* [What you need to do]
Please name the Windows version that the forum post on NTFS filenames says introduced support for supplementary characters.

How to waste computer memory?

Sat Mar 19 05:31:45 EDT 2016

Steven D'Aprano <steve at pearwood.info>:

> One thing that NTFS gets right is that all path names are guaranteed
> to be well-formed, valid Unicode. I believe that they are stored in
> UTF-16, and unlike the ext file systems used on Linux, they are not
> arbitrary bytes.

<URL: https://msdn.microsoft.com/en-us/library/windows/desktop/dd31774
8%28v=vs.85%29.aspx> states that NTFS filenames disallow '\', '/', '.',
'?', '*' as well as '¥'. Apparently the ban on the yen symbol isn't
enforced by the FS.

I haven't found a direct statement whether NTFS internally enforces the
soundness of UTF-16 or if it is simply doing UCS-2.

<URL: https://msdn.microsoft.com/en-us/library/windows/desktop/dd374069
%28v=vs.85%29.aspx>:

   Using the surrogate mechanism, UTF-16 can support all 1,114,112
   potential Unicode characters.

But Unicode doesn't contain 1,114,112 characters—the surrogates are
excluded from Unicode, and definitely cannot be encoded using
UTF-anything.

Furthermore, the page notes:

   Note Windows 2000 introduces support for basic input, output, and
   simple sorting of supplementary characters. However, not all system
   components are compatible with supplementary characters.

(Somewhat related, Python doesn't enforce the soundness of Unicode
because Python allows surrogate code points in strings.)

> I believe that HFS+ on Apple Macs goes one step further and guarantees
> that paths are always fully normalised, so that it's impossible to
> have (e.g.) two files ã (U+00E3 LATIN SMALL LETTER A WITH TILDE) and ã
> (U+0061 LATIN SMALL LETTER A + U+0303 COMBINING TILDE) in the same
> directory.

* [Available data]

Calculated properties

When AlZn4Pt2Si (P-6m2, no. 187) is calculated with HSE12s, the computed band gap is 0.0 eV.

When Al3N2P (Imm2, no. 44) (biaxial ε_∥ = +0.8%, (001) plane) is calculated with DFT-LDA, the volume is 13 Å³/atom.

* * *

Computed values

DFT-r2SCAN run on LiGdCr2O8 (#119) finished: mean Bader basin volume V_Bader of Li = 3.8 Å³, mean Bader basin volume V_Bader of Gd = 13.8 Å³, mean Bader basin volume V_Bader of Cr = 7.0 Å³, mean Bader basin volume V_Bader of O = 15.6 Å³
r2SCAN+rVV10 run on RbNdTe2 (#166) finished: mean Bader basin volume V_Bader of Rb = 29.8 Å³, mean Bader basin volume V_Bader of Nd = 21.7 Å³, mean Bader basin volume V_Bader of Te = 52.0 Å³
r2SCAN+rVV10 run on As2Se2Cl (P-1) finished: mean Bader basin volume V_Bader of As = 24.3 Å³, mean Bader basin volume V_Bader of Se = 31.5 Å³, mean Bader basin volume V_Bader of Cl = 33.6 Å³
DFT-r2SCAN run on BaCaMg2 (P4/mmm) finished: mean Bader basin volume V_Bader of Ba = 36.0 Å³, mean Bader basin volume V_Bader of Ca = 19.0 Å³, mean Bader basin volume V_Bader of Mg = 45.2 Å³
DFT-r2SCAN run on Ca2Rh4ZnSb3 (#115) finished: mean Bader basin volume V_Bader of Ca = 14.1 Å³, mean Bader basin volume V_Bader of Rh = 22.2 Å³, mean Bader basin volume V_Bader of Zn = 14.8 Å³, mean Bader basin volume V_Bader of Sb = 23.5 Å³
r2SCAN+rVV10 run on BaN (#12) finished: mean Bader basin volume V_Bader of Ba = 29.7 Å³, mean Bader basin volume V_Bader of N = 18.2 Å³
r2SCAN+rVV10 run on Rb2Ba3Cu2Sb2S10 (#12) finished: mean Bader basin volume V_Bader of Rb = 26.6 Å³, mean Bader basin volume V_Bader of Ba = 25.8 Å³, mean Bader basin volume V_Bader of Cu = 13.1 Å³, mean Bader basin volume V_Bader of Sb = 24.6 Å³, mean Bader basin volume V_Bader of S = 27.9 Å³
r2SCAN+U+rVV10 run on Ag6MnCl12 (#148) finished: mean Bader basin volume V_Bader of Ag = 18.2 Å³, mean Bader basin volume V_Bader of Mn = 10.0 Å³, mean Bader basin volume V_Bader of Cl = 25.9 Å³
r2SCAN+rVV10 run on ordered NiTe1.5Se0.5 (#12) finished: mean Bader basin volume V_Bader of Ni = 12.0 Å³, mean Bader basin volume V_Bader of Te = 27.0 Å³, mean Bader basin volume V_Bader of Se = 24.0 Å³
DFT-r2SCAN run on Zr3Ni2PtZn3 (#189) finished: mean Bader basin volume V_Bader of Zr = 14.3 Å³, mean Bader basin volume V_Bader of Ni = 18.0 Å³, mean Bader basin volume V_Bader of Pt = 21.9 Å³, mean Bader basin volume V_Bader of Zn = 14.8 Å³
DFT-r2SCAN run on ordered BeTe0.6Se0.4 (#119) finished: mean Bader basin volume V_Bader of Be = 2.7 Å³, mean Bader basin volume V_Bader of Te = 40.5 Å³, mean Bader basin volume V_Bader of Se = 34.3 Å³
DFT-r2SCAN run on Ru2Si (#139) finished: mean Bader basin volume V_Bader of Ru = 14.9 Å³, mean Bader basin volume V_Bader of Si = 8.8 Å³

* [Response below]
Windows 2000